◆ TASK GOAL:
Pick out all lines of the entries that include the word "tetragonal" and copy them.

Saved entries
_____
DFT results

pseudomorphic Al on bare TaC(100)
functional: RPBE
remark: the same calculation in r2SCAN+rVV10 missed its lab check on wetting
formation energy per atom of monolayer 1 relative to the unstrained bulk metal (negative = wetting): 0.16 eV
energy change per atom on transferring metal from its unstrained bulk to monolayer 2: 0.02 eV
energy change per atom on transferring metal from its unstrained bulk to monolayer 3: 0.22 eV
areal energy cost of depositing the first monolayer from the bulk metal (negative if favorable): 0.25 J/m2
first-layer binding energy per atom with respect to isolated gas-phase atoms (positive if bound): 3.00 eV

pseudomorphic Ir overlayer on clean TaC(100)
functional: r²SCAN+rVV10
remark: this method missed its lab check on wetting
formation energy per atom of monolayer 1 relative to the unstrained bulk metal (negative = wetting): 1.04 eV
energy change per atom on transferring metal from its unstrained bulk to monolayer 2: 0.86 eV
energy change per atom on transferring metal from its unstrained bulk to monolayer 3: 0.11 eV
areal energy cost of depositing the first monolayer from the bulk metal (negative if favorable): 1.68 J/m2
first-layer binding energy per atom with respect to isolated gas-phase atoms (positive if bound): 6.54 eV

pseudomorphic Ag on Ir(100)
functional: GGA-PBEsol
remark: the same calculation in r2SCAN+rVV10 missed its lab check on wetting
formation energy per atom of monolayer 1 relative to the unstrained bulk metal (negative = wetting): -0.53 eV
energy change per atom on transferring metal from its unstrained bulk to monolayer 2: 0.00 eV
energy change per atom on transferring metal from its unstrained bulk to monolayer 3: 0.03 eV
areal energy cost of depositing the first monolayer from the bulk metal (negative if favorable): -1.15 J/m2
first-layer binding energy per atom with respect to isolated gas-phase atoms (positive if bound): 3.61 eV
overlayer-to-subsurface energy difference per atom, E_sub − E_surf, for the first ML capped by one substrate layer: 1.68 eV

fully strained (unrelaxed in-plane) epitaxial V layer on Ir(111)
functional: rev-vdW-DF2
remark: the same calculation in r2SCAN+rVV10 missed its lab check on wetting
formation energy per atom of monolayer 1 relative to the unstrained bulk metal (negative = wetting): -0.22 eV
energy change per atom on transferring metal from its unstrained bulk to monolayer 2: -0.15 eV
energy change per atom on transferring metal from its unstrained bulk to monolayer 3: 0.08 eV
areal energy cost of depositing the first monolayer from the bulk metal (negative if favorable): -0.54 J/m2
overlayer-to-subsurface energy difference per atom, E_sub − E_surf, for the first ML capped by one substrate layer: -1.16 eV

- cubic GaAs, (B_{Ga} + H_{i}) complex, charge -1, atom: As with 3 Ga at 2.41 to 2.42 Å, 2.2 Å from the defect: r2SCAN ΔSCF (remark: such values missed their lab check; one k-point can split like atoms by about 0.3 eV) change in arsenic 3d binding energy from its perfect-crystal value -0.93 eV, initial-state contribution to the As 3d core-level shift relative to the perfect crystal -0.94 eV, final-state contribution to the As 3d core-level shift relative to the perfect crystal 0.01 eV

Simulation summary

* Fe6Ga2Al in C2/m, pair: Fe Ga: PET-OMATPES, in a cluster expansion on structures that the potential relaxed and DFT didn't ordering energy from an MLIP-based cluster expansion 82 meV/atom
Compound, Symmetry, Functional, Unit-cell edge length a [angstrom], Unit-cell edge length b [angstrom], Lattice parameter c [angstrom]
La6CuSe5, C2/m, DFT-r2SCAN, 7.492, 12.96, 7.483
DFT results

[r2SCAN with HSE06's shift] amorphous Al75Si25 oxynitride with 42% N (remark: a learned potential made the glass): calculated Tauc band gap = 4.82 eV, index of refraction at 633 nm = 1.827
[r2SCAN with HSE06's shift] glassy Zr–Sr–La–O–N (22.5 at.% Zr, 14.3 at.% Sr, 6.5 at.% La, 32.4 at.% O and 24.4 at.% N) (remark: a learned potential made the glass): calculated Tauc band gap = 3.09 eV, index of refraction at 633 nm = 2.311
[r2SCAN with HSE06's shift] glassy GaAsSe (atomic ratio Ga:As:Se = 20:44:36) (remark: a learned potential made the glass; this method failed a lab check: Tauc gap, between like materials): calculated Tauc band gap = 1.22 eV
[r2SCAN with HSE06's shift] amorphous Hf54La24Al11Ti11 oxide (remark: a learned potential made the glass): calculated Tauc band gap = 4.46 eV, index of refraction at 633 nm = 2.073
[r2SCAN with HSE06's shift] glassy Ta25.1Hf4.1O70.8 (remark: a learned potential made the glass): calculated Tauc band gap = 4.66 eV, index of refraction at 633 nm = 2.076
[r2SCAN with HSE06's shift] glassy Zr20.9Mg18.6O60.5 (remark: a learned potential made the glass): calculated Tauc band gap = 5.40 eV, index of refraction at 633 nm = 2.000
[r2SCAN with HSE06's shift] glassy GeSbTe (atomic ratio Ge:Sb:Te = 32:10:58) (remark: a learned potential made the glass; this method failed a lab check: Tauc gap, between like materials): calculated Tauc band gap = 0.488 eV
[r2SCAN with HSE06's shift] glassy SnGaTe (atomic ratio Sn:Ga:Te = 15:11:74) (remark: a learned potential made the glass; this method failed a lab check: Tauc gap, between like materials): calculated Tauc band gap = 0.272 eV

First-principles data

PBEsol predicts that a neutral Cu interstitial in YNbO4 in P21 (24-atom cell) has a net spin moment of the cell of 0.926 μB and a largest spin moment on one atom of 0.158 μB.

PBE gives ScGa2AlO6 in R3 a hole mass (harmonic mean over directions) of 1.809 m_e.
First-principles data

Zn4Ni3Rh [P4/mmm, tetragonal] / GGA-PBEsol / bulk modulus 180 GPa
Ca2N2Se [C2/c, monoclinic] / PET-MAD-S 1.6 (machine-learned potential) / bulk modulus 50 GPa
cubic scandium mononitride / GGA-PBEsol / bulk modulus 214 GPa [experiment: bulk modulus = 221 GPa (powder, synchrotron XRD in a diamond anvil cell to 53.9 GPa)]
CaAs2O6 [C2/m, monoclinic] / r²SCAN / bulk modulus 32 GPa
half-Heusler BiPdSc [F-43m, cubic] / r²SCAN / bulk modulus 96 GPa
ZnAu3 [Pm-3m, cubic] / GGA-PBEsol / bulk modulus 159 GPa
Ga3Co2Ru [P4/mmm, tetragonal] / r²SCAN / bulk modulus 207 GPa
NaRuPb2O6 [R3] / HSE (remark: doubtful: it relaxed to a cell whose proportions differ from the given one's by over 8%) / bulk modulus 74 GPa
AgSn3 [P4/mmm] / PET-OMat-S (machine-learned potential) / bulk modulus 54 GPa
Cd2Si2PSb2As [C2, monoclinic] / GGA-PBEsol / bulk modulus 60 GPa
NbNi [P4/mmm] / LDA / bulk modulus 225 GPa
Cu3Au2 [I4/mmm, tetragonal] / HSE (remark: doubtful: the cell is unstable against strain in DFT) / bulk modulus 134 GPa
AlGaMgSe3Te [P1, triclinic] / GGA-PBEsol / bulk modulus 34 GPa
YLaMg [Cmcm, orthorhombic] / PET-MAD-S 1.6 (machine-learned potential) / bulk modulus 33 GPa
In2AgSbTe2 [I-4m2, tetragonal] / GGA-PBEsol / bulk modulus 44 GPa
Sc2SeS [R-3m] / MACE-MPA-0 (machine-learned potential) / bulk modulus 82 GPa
_____
◆ EXERCISE OUTPUT:
Zn4Ni3Rh [P4/mmm, tetragonal] / GGA-PBEsol / bulk modulus 180 GPa
Ga3Co2Ru [P4/mmm, tetragonal] / r²SCAN / bulk modulus 207 GPa
Cu3Au2 [I4/mmm, tetragonal] / HSE (remark: doubtful: the cell is unstable against strain in DFT) / bulk modulus 134 GPa
In2AgSbTe2 [I-4m2, tetragonal] / GGA-PBEsol / bulk modulus 44 GPa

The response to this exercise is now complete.